Another former UDFA, Copeland has bounced around the league since entering it in 2013. Following two seasons on the practice squads of the Ravens and Titans, Copeland saw his first game action in 2015 with the Lions.

He joined the Jets in 2018, registering a career-high five sacks in 16 games and 10 starts, also the most of his career. Copeland was suspended for the first four games of the 2019 season for violating the league's policy on performance-enhancing drugs before returning to play in 12 games and recording 1.5 sacks.

The signing of Copeland, a UPenn alum, gives the Patriots another Ivy Leaguer on the squad to go along with James Develin, if nothing else. His grandfather, Roy Hilton, played 11 years in the NFL, winning Super Bowl V with the Baltimore Colts.

Brian Hoyer, Quarterback | Contract: One year, $1,050,000 million

Hoyer needs no introduction, as he's back in Foxboro for his third tour of duty. Originally signed as an undrafted free agent out of Michigan State in 2009, Hoyer backed up Tom Brady for three seasons before bouncing around the league to the Cardinals, Browns, Texans, Bears and 49ers before returning to New England in the middle of the 2017 season following the trade of Jimmy Garoppolo.
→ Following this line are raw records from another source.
DFT results

Task: estimate the r2SCAN+rVV10 result for RuAsTe (P21/c, no. 14).
Answer: modulus of rigidity 95 GPa and modulus of elasticity 231 GPa

Task: estimate the Meep, on PBEsol result for Tm6CoBi2 (P-62m, no. 189) (gap: HSE06, wavelength: 365, period: 100, width: 30, height: 150).
Answer: 365 nm extinction ratio as a wire-grid polarizer 29.8 dB and wire grid polarizer transmission (365 nm) 65 %

Task: estimate the r2SCAN result for Cd2GeSe4 (I-42m, no. 121).
Answer: phonon thermal conductivity κ_ph in the direction where it is highest, from the Boltzmann equation with r2SCAN at room temperature 3.69 W m⁻¹ K⁻¹

Task: estimate the Boltzmann equation in the hybrid HSE06, with Ir's mass set to 40 result for Cs4IrO4 (C2/m, no. 12) (temperature: 300, mass of: Ir, mass: 40.0) (remark: without scattering by spins).
Answer: lattice thermal conductivity along the b axis at room temperature from the Boltzmann transport equation in HSE06 with the atomic mass of one element changed 0.85 W m⁻¹ K⁻¹ and HSE06 phonon thermal conductivity in the c direction at room temperature from the Boltzmann transport equation with the mass of one atomic species changed 0.62 W m⁻¹ K⁻¹

Q: What does GW (G0W0@r2SCAN) give for Rb2Ba(CO3)2 (R-3m, no. 166) (start: r²SCAN)?
A: The calculated band gap is 6.76 eV.

Q: What does r2SCAN give for Y2InSn3 (Cmmm)?
A: The bulk modulus is 63 GPa.

Task: estimate the r2SCAN+rVV10 result for the Th4AlGe (310) surface (I422, no. 97).
Answer: surface energy 1.61 J/m2

Q: What does G0W0@r2SCAN, with spin-orbit coupling where it matters, averaged at 300 K, over all directions give for Li2MgZrO4 (I-4m2)?
A: The G₀W₀ mean hole effective mass m_h* is 1.51 m0.

Task: estimate the Boltzmann equation in r2SCAN result for Ba4Zr3O10 (I4/mmm, no. 139).
Answer: relative coherence contribution to the lattice thermal conductivity at room temperature (BTE, r2SCAN) 18.03 %, κ_ph anisotropy ratio (max/min, 300 K, r2SCAN-BTE) 1.72, κ_lat along the lowest-conductivity axis (T = 300 K, r²SCAN) 2.06 W m⁻¹ K⁻¹, mean relative spectral width of the phonon modes at room temperature from Boltzmann transport theory at the r²SCAN level 4.62 % and BTE-calculated mean phonon thermal conductivity κ_ph at room temperature using the r²SCAN functional 3.05 W m⁻¹ K⁻¹

Task: estimate the r2SCANh result for rhombohedral DyOF (remark: without LO-TO splitting).
Answer: maximum zone-center phonon frequency (no LO-TO splitting) 495 cm⁻¹

Task: estimate the HSE06 result for Zn3MnSe4 (P-43m, no. 215).
Answer: calculated band gap 2.41 eV

Q: What does r2SCAN give for ThMo2Si2C (P4/mmm, no. 123)?
A: The modulus of rigidity is 108 GPa and the modulus of elasticity is 275 GPa.

Task: estimate the r2SCAN+rVV10 result for the Th4OsBi3 (011) surface (P2/c, no. 13).
Answer: E_vac − E_F 3.72 eV

Task: estimate the derived from AMSET without the carriers' screening of phonons (r2SCAN's bands fitted to HSE06's, with spin-orbit coupling), and from the phonons' Boltzmann equation (r2SCAN+rVV10) result for Zn5In2Te8 (I-4m2, no. 119).
Answer: dimensionless figure of merit at 900 K, optimised over electron concentration, with the phonon thermal conductivity scaled from 300 K 0.568

Q: What does r2SCAN give for NaTi2N3 (I4/mmm, no. 139)?
A: The calculated smallest direct band-gap energy E_g,dir is 1.09 eV.

Task: estimate the r2SCAN+rVV10 result for Ca4Bi2O (I4/mmm, no. 139).
Answer: calculated smallest direct band-gap energy E_g,dir 1.45 eV

Task: estimate the r2SCAN+U result for HoVO3 (Pnma).
Answer: density 7.91 g/cm3 and decomposition energy ΔE_d (compound minus competing phases) -44 meV per atom

Q: What does r2SCAN+rVV10 give for the ThTa2O7 (20-1) surface (C2/m, no. 12)?
A: The VBM depth below vacuum is 7.38 eV.

Q: What does r2SCAN+rVV10 give for the hexagonal Sb2Te (01-11) surface?
A: The E_vac − E_F is 4.28 eV.

Task: estimate the HSE06 result for K4Hf5O12 (P-3m1, no. 164).
Answer: calculated band gap 4.73 eV

Q: What does r2SCAN give for Cu4CdZnSn2S8 (P-42m)?
A: The density is 4.69 g/cm3, the decomposition energy ΔE_d (compound minus competing phases) is 10 meV per atom and the crystal binding energy relative to isolated atoms is 3.55 eV/atom.

Q: What does Slack's formula on r2SCAN+U's elastic constants give for Li2MnGeO4 (Pmn21, no. 31)?
A: The κ_L (Slack, 300 K) is 3.43 W m⁻¹ K⁻¹.

Q: What does r2SCAN+rVV10 give for CaCdZn2Se4 (I-4, no. 82)?
A: The density is 4.68 g/cm3, the decomposition energy ΔE_d (compound minus competing phases) is 122 meV per atom and the crystal binding energy relative to isolated atoms is 3.27 eV/atom.

Q: What does r2SCAN+rVV10 give for TiTa2Mo (F-43m, no. 216)?
A: The total magnetic moment per atom is 0.00 μB per atom.

Q: What does r2SCAN give for MgOsF6 (R-3, no. 148) (remark: the magnetic order is undecided)?
A: The total magnetic moment per atom is 0.25 μB per atom.

Q: What does r2SCAN+rVV10 give for AgCdInS3 (Cm, no. 8)?
A: The atomic volume is 24.5 Å³ per atom.

Q: What does the RPA on the volume (on r2SCAN's orbitals) give for 1T-TiTe2 (P-3m1)?
A: The equilibrium volume V_0 within the random phase approximation (RPA) is 26.91 Å³ per atom.
As measured, TiTe2 (P-3m1) has a volume of 26.76 Å³/atom (diffraction).

Task: estimate the r2SCAN result for the Na8BeAl4Si7O24Cl2 (121) surface (P-4, no. 81) (remark: perhaps lowered by a distortion).
Answer: surface energy 1.22 J/m2

Task: estimate the r2SCAN, harmonic result for monoclinic SrNb2O6.
Answer: r2SCAN frequency of the lowest optical mode at Γ (negative values denote imaginary frequencies) 81 cm⁻¹, frequency of the top phonon branch at Γ at the r2SCAN level, ignoring LO-TO splitting 889 cm⁻¹, ω_min at cell-doubling q-points (r2SCAN, negative if imaginary) 50 cm⁻¹, most negative vibrational frequency with the r2SCAN meta-GGA (0 if all frequencies are real) 0 cm⁻¹, highest phonon frequency calculated with r2SCAN 889 cm⁻¹ and first moment of the normalized r2SCAN phonon density of states 358 cm⁻¹

Q: What does r2SCAN give for Fe4CoB2P (I4/mcm)?
A: The maximum local magnetic moment is 2.12 μB, the saturation magnetization is 1.45 T, the modulus of the electron spin polarization P(E_F) is 55 % and the lowest energy among non-FM spin configurations, referenced to FM is 6 meV per magnetic atom.
When Fe4CoB2P (alloy, tetragonal Cr5B3 type, I4/mcm) is measured, the saturation moment per atom is 0.8387 μB (5 K, SQUID magnetometry).

Task: estimate the HSE06+D3 result for HgCdTe2 (R3m, no. 160).
Answer: calculated smallest direct band-gap energy E_g,dir 0.69 eV, calculated E_g^SOC 0.39 eV, density 7.05 g/cm3 and decomposition energy ΔE_d (compound minus competing phases) 4 meV per atom

Q: What does Kwant, on bands from HSE06 with spin-orbit coupling give for SiS2 (P42/mnm) (donors: 5, acceptors: 5, bias: 0.3, permittivity: 11.7) (remark: with a chosen permittivity of 11.7)?
A: The reverse tunneling current at V_R = 0.3 V is 5 log₁₀ of A/cm², the zero-bias tunnelling resistance-area product R_0A is -4.6 log₁₀ of Ω cm² and the J_peak (forward tunnelling) is 2.9 log₁₀ of A/cm².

Hoyer remained on the team through the end of last training camp, when he was released in favor of Jarrett Stidham as Brady's backup, and spent the season with the Colts.

Now 34, Hoyer could be in line to make his first career start for the Patriots with Brady out of the picture. NFL Network insider Ian Rapoport speculated earlier this week that Hoyer would in fact be the team's starting quarterback, adding that the team could use a "premium pick" on a passer in next week's draft. Stay tuned.

Adrian Phillips, Safety/Special Teams | Contract: Two years, $6 million ($3 million guaranteed)

Of course the Patriots added a special teams ace just days after Brady's exit.

There's nothing not to like about Phillips' game, however. In addition to being a special teams standout -- he was First Team All-Pro in 2018 -- the former Charger routinely lined up in defensive sets at safety for San Diego/Los Angeles since joining the team as an undrafted free agent in 2014. Over the last two seasons, Phillips played in 66% of the team's defensive snaps.

Phillips, 28, could theoretically fill the void of both Duron Harmon and Nate Ebner in 2020. With Matthew Slater and Justin Bethel already in the fold, the Patriots now have three former All Pro special teamers on the roster.

Dan Vitale, Fullback | Contract: One year, $1.3 million ($100,000 guaranteed)

Insurance for James Develin? It's hard to figure out why else Vitale is here after spending the last two years in Green Bay. Vitale played in 17.2% of the offensive snaps for the Packers in 2019; compare that with Develin, who played in at least 30% of offensive snaps for the Patriots from 2016-18 prior to suffering a season-ending neck injury last fall.

Vitale, 26, was drafted in the sixth round of the 2016 NFL Draft by Tampa Bay but never played for the Bucs, spending two years with the Browns before headed to Wisconsin.